= WHAT TO DO =
Using the passage on vested and inchoate water rights, explain in one to three sentences why a conflict arose between elements of the riparian doctrine and the appropriation doctrine.

= PASSAGE FOR REVIEW =
*** Block opens ***

The distinction between vested and inchoate water rights is important. This distinction is rooted in the primary intent of the prior appropriation doctrine and the Water Code, which is to maximize the beneficial use of water and provide for the effective management of the state's limited water resources. RCW 90.54.020(2); RCW 90.14.010; Ecology v. YTID, supra; In the Matter of Deadman Creek, supra.
The analysis in Deadman Creek is instructive because it explains the policy reasons for diligently applying water to beneficial use. Dormant rights, such as unexercised riparian rights, [ These cases discuss the inherent conflict between elements of the riparian doctrine and the appropriation doctrine, both of which were recognized under the common law as methods of obtaining a water right in this state. A conflict arose because of the element in the riparian doctrine which recognizes the establishment of a water right without the obligation to diligently put the water to use. State v. American Fruit Growers , supra ; Brown , supra ; Hunter Land Co. , supra ; In Re Sinlahekin Creek , 162 Wash. 635, 299 P. 649 (1931); Rigney v. Tacoma , supra , 9 Wash. 576 (1894); See also Corker and Roe , Washington's New Water Right Law - Improvements Needed , 44 Wash. L. Rev. 85 (1968).] caused a lack of certainty in administering water use and maximizing its use. Certainty can only be accomplished through the requirement that one exercise due diligence in putting water to use. Id. The court held that the Legislature, by enacting the 1917 Code, rejected the dormant nature of riparian rights. Pursuant to the standard of due diligence in the Water Code, the court held that fifteen (15) years from the enactment of the 1917 Water Code was a reasonable period of time for unexercised riparian rights to be put to use. Id.; See also In Re Alpowa Creek, supra.

*** Block closes ***

= EXTRACTED INFORMATION =
*** Block opens ***

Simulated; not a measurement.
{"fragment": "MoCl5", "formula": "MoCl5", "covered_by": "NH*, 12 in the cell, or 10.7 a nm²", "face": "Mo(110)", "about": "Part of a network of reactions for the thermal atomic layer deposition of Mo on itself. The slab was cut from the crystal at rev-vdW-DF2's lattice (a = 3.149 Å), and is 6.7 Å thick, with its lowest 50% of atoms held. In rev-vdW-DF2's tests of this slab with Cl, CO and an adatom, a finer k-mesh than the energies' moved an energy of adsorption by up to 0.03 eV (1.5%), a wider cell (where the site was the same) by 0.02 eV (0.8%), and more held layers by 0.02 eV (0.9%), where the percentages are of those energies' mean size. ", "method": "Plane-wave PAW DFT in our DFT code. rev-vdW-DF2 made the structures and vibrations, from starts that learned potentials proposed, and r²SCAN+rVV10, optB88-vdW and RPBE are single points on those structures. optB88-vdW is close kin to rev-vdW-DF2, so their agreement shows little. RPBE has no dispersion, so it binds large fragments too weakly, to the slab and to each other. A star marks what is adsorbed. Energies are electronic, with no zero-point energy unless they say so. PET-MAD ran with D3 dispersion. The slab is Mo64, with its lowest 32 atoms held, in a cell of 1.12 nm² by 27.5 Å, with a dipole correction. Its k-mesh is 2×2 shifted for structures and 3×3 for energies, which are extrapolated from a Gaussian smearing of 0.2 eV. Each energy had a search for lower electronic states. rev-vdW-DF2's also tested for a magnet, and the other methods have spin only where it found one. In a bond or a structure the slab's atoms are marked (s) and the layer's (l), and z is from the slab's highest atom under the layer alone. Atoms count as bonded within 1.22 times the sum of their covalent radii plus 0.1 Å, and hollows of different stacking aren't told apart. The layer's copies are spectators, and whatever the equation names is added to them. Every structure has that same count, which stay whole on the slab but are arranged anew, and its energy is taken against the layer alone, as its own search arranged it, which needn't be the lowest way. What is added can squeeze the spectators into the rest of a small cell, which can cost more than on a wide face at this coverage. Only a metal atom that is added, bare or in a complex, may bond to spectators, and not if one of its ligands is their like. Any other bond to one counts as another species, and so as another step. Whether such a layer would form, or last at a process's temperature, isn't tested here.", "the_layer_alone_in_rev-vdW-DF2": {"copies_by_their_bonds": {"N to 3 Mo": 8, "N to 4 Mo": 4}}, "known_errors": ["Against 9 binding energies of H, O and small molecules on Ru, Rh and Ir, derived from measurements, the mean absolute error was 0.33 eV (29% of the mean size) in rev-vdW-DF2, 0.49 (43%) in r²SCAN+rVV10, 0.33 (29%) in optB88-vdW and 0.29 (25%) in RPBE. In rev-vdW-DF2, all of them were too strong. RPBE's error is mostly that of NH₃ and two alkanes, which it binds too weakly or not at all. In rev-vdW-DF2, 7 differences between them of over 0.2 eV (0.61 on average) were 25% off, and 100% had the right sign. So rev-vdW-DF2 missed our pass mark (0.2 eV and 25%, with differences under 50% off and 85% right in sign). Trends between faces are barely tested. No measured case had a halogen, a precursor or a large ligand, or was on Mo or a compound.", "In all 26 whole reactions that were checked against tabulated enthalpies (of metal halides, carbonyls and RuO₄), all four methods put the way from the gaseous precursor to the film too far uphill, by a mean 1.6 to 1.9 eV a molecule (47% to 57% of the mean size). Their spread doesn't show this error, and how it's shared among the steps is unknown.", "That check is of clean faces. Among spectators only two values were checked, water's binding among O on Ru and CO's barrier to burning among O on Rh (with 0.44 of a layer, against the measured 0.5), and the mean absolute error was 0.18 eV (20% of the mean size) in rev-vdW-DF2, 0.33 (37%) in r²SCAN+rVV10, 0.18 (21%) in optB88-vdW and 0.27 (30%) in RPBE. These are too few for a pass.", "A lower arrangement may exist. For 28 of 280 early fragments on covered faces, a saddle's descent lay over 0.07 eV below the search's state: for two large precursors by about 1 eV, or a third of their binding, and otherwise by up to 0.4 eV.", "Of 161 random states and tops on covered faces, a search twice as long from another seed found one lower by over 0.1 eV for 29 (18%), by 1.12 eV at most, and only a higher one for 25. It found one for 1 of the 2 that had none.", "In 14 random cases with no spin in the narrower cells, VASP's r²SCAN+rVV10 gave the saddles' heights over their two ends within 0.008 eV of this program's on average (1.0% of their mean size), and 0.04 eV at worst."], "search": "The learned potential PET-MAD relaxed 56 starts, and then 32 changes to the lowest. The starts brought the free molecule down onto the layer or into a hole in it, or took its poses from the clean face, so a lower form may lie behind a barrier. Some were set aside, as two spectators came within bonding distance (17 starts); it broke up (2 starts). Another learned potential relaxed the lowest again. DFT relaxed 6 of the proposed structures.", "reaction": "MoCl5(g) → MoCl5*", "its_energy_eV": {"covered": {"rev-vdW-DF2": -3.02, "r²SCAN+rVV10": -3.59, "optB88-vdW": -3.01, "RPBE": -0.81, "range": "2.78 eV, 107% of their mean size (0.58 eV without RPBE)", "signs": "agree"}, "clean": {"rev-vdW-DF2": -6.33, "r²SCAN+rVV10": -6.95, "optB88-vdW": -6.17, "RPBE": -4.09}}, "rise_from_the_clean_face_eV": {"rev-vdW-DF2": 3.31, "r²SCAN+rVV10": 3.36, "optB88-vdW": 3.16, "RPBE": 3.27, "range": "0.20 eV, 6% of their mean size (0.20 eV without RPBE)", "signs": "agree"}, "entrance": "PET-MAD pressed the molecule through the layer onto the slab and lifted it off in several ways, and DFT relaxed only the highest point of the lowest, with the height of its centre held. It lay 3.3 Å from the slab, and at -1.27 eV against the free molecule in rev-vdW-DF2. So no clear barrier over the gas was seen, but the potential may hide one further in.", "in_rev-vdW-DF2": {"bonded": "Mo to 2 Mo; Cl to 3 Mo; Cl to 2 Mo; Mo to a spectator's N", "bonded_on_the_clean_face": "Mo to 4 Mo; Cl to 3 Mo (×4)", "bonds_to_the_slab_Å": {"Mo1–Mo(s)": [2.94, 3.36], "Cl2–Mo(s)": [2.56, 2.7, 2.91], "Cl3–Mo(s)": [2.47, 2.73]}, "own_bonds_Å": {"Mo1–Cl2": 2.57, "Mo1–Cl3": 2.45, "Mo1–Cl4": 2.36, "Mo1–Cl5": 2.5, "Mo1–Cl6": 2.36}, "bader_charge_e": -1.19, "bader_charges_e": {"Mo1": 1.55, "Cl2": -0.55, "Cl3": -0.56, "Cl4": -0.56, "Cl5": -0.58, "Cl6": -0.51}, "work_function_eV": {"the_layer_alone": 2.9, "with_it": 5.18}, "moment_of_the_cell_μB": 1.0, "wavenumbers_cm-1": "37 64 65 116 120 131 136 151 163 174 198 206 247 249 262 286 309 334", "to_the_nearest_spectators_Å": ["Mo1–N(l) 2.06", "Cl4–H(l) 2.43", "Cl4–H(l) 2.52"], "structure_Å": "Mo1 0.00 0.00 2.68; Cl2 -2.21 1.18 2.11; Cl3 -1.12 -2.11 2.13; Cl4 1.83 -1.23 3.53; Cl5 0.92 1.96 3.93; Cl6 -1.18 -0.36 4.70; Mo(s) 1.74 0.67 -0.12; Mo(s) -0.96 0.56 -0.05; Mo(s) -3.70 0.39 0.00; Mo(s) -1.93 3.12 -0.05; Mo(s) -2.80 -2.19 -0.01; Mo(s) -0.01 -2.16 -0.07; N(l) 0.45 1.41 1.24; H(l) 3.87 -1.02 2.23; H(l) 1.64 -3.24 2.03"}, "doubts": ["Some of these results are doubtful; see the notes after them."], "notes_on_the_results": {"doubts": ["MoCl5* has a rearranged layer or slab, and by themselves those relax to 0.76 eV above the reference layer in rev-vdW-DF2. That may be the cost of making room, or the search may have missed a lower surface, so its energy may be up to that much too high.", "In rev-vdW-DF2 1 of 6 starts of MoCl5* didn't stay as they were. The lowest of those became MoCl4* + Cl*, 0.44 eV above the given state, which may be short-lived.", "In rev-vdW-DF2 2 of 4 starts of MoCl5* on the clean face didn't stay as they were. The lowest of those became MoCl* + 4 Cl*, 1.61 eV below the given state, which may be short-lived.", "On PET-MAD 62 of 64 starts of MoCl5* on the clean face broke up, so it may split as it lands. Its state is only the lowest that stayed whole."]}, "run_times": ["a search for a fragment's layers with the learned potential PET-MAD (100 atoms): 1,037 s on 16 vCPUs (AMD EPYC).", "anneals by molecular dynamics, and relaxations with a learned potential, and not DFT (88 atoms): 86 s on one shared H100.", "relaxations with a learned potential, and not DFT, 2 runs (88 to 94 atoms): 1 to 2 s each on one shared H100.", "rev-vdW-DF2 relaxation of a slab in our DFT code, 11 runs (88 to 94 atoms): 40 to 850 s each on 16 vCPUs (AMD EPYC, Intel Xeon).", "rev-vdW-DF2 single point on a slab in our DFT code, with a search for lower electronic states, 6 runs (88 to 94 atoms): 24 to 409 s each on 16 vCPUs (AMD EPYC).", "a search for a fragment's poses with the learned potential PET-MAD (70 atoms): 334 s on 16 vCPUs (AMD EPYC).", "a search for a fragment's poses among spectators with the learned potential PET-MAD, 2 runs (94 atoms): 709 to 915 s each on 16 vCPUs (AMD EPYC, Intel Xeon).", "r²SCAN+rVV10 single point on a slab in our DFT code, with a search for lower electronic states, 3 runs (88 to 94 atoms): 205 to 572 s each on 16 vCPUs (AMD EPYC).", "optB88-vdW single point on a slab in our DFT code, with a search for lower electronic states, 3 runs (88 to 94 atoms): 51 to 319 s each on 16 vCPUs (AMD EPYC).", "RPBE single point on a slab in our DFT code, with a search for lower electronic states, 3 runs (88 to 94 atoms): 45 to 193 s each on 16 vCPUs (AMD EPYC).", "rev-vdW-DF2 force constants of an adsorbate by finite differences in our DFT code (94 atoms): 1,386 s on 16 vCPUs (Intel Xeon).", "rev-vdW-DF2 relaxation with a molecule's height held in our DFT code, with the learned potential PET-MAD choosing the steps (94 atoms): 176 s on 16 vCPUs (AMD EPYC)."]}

*** Block closes ***
*** Block opens ***

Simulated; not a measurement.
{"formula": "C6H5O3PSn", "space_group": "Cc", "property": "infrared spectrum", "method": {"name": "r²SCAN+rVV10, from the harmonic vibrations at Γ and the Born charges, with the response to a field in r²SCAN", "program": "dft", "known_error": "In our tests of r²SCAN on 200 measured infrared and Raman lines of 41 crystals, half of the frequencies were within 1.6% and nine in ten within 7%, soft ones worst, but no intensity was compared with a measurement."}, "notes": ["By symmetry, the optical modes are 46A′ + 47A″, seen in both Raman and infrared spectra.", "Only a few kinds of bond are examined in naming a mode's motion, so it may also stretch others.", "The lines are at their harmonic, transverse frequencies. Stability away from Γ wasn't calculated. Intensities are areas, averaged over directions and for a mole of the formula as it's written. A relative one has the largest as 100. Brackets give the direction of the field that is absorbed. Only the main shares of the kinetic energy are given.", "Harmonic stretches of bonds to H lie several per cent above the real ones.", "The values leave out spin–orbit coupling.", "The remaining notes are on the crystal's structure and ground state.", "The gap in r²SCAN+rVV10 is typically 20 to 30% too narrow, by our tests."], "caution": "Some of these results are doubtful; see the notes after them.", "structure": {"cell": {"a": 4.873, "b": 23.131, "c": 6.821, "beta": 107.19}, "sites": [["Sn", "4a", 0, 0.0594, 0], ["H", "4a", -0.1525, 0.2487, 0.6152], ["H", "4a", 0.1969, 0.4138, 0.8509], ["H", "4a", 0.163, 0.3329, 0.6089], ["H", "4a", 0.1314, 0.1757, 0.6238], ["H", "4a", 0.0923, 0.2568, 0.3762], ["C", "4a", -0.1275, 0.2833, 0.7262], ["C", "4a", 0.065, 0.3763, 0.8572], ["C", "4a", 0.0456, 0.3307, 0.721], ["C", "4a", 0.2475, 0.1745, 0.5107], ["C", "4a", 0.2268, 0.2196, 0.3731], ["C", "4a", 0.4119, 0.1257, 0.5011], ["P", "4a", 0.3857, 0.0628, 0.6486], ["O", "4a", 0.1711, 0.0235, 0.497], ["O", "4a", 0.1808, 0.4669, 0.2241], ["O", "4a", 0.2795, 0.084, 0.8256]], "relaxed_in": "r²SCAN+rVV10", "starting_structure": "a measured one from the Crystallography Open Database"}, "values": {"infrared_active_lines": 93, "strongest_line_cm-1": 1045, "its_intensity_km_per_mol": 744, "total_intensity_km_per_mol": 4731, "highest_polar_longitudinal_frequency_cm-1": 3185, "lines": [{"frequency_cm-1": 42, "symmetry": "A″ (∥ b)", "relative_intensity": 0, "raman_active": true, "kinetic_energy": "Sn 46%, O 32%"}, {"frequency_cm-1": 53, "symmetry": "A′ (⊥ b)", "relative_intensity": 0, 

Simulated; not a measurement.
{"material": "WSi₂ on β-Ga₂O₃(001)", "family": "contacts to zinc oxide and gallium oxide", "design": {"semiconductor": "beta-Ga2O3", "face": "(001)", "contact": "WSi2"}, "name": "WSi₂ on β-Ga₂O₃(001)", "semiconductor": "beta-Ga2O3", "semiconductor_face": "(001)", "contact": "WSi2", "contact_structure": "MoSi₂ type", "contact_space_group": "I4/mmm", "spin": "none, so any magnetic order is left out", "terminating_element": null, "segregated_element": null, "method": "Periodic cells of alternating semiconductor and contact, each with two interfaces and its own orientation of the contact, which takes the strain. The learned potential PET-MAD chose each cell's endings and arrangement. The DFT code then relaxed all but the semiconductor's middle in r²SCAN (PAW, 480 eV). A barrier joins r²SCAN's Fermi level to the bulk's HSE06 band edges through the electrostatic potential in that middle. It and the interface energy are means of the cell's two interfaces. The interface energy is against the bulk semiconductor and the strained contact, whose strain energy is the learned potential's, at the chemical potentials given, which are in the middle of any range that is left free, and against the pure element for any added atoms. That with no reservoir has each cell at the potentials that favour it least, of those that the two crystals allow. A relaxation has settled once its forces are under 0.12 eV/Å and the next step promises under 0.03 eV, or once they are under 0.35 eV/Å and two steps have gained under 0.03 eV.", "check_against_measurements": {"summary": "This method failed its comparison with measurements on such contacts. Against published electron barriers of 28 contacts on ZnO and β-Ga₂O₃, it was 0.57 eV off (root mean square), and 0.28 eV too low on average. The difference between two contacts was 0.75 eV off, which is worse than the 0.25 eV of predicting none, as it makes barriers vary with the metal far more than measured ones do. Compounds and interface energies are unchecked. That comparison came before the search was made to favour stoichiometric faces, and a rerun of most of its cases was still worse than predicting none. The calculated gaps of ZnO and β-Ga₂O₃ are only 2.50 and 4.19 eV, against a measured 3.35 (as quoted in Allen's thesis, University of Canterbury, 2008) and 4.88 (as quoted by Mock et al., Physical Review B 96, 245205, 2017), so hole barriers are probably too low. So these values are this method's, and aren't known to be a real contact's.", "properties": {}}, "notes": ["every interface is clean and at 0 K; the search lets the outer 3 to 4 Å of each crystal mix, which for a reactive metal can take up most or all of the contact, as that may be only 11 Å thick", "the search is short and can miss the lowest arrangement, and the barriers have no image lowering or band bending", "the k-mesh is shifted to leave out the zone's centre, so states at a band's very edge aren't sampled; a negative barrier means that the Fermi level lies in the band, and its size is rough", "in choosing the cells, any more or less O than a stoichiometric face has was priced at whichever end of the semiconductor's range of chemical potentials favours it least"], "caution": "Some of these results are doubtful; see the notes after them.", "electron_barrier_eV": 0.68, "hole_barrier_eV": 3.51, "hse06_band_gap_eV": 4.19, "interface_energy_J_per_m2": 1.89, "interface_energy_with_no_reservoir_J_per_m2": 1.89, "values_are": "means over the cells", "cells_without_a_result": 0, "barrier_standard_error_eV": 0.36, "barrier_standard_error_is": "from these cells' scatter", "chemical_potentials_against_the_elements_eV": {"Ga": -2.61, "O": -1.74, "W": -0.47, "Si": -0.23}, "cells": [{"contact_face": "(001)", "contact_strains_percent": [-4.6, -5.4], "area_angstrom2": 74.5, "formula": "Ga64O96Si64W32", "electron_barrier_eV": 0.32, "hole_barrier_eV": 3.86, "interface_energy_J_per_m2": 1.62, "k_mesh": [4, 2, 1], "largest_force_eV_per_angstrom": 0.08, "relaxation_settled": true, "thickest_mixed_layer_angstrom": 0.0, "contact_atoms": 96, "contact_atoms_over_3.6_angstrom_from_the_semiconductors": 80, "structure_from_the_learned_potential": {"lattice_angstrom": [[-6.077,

*** Block closes ***
*** Block opens ***

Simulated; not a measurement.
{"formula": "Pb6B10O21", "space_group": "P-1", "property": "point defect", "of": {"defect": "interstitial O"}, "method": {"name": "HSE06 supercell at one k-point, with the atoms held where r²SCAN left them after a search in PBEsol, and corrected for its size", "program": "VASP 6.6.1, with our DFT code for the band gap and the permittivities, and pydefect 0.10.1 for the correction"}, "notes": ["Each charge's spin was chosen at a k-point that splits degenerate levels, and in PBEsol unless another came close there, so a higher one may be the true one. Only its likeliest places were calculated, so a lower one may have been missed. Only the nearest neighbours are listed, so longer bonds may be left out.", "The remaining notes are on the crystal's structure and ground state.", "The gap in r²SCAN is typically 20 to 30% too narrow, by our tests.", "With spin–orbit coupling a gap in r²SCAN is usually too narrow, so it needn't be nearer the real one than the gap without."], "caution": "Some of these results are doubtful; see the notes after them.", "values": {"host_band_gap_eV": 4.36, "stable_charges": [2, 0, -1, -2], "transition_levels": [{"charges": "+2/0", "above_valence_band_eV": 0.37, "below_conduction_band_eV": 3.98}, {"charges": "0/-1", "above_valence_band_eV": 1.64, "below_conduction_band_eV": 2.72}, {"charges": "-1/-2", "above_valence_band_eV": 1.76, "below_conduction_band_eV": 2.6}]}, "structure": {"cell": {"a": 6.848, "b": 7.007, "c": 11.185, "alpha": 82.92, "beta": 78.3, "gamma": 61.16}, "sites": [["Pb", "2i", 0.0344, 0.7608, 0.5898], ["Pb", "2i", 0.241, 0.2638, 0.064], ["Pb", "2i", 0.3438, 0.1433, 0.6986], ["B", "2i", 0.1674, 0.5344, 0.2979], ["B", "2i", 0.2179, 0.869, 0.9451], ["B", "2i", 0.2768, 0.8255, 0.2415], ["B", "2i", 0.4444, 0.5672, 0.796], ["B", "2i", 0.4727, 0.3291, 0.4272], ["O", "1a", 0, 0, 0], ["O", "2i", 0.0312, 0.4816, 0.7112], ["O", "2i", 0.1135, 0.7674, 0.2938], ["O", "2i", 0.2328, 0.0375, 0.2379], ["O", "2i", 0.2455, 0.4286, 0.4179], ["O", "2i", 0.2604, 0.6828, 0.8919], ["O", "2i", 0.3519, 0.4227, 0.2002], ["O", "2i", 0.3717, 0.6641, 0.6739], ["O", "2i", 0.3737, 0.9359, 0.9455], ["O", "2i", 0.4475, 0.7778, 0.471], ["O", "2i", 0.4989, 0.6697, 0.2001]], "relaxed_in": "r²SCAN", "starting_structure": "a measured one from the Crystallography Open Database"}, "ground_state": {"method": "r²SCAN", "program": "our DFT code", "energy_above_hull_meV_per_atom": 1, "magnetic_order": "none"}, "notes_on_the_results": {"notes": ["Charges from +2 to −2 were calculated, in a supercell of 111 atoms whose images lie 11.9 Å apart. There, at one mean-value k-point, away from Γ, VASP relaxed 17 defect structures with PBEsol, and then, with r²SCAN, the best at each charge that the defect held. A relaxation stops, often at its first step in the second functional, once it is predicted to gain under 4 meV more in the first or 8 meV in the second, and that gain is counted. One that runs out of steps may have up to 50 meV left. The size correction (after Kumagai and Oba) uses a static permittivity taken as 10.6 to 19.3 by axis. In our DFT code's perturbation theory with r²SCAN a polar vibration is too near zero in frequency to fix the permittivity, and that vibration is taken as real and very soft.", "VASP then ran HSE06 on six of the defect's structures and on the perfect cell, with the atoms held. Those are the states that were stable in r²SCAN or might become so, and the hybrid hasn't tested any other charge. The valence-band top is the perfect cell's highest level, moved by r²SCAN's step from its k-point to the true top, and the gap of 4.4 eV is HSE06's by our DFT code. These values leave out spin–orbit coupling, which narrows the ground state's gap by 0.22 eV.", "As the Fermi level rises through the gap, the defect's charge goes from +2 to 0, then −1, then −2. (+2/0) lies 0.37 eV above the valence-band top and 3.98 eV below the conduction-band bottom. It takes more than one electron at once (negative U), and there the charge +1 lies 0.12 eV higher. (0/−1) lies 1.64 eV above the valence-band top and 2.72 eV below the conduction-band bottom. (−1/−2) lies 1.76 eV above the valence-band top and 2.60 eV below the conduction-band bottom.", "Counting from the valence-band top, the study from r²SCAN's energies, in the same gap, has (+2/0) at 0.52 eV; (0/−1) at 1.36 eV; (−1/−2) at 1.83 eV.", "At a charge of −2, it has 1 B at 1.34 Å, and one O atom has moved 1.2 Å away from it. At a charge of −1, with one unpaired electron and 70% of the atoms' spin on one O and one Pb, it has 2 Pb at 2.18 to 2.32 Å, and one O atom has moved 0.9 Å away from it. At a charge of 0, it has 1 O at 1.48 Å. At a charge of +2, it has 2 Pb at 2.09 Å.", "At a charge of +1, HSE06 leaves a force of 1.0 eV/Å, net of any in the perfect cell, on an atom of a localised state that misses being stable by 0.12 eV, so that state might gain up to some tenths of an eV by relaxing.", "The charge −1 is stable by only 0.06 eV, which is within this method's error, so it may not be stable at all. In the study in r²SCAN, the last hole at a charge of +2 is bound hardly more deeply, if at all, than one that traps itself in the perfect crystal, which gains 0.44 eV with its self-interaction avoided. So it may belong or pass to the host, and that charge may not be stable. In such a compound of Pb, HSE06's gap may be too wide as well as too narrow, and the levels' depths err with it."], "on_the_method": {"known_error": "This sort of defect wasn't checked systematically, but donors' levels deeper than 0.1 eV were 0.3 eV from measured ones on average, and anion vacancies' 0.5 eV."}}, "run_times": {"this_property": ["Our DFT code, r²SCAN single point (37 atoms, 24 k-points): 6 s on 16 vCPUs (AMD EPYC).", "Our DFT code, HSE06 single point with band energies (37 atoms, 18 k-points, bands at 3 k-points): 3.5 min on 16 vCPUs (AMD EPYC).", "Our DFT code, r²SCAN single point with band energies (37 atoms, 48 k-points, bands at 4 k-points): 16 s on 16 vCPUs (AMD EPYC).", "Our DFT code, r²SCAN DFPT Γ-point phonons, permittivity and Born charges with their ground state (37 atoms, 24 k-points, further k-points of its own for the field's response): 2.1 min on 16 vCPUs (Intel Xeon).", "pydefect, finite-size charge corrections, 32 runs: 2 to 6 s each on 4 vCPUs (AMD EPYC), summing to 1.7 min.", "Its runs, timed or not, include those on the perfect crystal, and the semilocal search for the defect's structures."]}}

*** Block closes ***

= TASK RESULT =
The conflict arose because of an element in the riparian doctrine that recognizes the establishment of a water right without the obligation to diligently put the water to use.